# GIVEN TEXT:
Indigenous Peoples Day of Rage Round Two – Kinłani Report Back
As the sun set on Sunday, Oct. 11 a crowd of Indigenous folx and accomplices gathered outside Flagstaff City Hall and pitched three tents for unsheltered relatives. The cops came to intimidate but no-one from what we could see was listening to whatever it was they were attempting to convey.
A contingent of a liberal Indigenous group called “Indigenous Circle of Flagstaff” attempted to communicate what the police could not. Something about “change coming from policy,” about not wanting something “bad” to happen to the demonstrators. There was some sort of debate but we weren’t close enough to hear what was happening and decided to ignore the clear attempt at movement policing. After all, the night was emerging and we weren’t there to debate hang-around-the-fort Natives.
A jail support number was shared with the message that “We’re not here because we want any more of our people locked up in the system. Our plan is not to get arrested and if they try, to make sure we don’t let that happen.” Some words were said on a megaphone but we’ve learned to tune that frequency out after years of marching, somehow the megaphone ends up in the same hands and our ears are tired of the cheer-leading.

# ASSIGNMENT:
According to the Kinłani report back, how many tents did the crowd pitch outside Flagstaff City Hall for unsheltered relatives?

# DATA SUPPLIED:
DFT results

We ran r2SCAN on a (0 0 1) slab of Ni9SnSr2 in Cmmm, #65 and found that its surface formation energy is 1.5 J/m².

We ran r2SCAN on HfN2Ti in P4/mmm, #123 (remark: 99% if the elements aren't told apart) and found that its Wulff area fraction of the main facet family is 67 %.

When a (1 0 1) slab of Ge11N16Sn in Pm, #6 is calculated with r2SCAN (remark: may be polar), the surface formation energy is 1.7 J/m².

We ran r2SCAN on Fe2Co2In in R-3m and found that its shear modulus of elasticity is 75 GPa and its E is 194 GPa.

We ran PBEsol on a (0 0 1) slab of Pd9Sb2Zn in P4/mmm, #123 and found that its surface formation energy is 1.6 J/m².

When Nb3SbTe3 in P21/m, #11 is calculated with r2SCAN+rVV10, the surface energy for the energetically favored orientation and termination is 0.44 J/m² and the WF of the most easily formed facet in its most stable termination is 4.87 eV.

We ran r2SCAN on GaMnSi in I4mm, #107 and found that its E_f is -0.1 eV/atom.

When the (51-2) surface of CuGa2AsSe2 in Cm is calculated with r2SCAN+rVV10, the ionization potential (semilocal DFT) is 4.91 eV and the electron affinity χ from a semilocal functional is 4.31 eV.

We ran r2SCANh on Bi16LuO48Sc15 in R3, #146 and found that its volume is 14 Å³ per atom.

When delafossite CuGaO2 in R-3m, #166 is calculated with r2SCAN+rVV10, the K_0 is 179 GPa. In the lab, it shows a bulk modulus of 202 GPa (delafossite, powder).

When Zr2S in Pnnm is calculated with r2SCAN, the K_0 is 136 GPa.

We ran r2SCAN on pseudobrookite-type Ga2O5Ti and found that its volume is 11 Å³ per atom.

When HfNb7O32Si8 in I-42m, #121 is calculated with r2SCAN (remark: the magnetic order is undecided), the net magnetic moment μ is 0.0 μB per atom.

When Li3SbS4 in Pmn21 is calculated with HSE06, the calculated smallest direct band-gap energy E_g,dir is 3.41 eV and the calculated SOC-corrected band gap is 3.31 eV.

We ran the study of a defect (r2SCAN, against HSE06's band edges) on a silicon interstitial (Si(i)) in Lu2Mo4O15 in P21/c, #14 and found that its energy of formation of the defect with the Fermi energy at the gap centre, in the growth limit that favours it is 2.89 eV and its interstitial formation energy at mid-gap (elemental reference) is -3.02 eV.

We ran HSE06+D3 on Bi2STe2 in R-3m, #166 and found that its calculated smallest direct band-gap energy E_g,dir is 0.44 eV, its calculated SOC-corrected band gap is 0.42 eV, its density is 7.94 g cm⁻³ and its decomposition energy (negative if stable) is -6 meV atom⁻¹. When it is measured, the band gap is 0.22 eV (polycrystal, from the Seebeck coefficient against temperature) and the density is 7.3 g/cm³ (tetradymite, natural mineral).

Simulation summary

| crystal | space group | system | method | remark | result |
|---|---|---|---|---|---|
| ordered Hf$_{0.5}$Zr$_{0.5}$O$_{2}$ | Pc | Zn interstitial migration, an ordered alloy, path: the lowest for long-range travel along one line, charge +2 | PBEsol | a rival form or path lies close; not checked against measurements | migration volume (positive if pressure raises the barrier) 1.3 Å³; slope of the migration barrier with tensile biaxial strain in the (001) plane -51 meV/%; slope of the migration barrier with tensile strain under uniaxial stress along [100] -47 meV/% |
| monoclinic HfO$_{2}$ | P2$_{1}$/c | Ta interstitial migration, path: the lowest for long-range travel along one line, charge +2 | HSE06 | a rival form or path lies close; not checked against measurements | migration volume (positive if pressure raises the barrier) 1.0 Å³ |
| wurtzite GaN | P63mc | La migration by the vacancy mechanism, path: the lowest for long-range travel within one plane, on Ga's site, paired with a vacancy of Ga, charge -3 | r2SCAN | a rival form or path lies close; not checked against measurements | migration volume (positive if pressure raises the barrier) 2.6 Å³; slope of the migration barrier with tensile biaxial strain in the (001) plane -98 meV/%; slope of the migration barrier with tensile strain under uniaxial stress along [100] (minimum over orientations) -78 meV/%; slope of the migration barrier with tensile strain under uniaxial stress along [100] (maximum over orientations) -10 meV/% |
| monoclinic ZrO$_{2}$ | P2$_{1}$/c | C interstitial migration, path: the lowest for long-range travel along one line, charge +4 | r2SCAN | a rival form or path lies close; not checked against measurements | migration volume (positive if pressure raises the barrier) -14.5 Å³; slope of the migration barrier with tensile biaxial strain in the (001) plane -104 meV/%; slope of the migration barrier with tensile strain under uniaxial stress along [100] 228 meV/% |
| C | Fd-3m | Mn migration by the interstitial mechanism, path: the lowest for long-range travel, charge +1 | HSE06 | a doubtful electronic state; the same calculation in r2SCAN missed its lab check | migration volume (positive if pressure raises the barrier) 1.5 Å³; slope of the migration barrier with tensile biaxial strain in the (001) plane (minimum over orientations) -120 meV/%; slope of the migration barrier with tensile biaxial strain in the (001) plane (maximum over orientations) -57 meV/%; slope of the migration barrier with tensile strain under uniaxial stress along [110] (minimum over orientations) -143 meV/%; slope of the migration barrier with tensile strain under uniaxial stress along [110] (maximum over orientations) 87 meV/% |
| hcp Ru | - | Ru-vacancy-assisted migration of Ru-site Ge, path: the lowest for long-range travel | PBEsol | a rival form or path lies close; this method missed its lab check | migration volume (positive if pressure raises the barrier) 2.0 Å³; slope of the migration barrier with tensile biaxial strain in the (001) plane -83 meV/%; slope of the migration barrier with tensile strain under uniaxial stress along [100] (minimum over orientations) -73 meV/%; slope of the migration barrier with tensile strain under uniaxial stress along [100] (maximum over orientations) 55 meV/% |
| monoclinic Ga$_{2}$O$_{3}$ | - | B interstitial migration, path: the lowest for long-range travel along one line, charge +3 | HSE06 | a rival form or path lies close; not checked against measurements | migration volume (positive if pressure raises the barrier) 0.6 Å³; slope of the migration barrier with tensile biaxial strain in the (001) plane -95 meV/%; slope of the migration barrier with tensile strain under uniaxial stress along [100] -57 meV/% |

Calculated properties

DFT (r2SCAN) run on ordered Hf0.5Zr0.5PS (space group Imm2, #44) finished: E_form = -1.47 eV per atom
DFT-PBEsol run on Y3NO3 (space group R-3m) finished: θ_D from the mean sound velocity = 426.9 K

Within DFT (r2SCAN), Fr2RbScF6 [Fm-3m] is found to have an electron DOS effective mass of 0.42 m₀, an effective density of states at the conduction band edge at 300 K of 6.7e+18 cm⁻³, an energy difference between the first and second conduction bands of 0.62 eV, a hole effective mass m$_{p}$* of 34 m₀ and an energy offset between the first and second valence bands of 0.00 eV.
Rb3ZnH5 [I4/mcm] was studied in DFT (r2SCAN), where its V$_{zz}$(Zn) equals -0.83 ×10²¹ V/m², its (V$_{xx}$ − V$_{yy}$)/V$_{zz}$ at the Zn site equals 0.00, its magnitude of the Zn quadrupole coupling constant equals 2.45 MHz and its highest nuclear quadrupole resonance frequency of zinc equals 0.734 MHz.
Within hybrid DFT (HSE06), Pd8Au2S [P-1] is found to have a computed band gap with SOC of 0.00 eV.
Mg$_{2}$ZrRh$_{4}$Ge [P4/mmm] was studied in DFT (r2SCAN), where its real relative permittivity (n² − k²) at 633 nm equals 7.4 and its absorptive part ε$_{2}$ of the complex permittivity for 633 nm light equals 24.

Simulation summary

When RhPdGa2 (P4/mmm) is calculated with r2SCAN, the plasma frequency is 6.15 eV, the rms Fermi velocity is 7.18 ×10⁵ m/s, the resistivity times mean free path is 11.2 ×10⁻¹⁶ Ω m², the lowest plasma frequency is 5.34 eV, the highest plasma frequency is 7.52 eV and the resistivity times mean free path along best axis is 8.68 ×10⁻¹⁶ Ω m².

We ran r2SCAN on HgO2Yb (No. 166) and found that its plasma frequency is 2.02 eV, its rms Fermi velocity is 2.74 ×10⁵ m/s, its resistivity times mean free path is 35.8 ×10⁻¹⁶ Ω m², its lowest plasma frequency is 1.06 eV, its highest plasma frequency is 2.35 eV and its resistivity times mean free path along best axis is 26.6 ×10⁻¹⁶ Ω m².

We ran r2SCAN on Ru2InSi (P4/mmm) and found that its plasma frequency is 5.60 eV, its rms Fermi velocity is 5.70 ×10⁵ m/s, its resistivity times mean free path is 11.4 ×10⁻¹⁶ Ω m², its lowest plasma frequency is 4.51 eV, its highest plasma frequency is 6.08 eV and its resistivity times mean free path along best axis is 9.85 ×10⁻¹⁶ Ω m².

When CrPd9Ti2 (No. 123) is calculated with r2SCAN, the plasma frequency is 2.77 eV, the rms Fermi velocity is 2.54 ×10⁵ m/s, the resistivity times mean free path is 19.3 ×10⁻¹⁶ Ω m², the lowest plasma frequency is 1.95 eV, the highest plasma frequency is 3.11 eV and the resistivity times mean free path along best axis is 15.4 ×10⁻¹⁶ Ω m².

# REPLY TO THE TASK:
Three tents.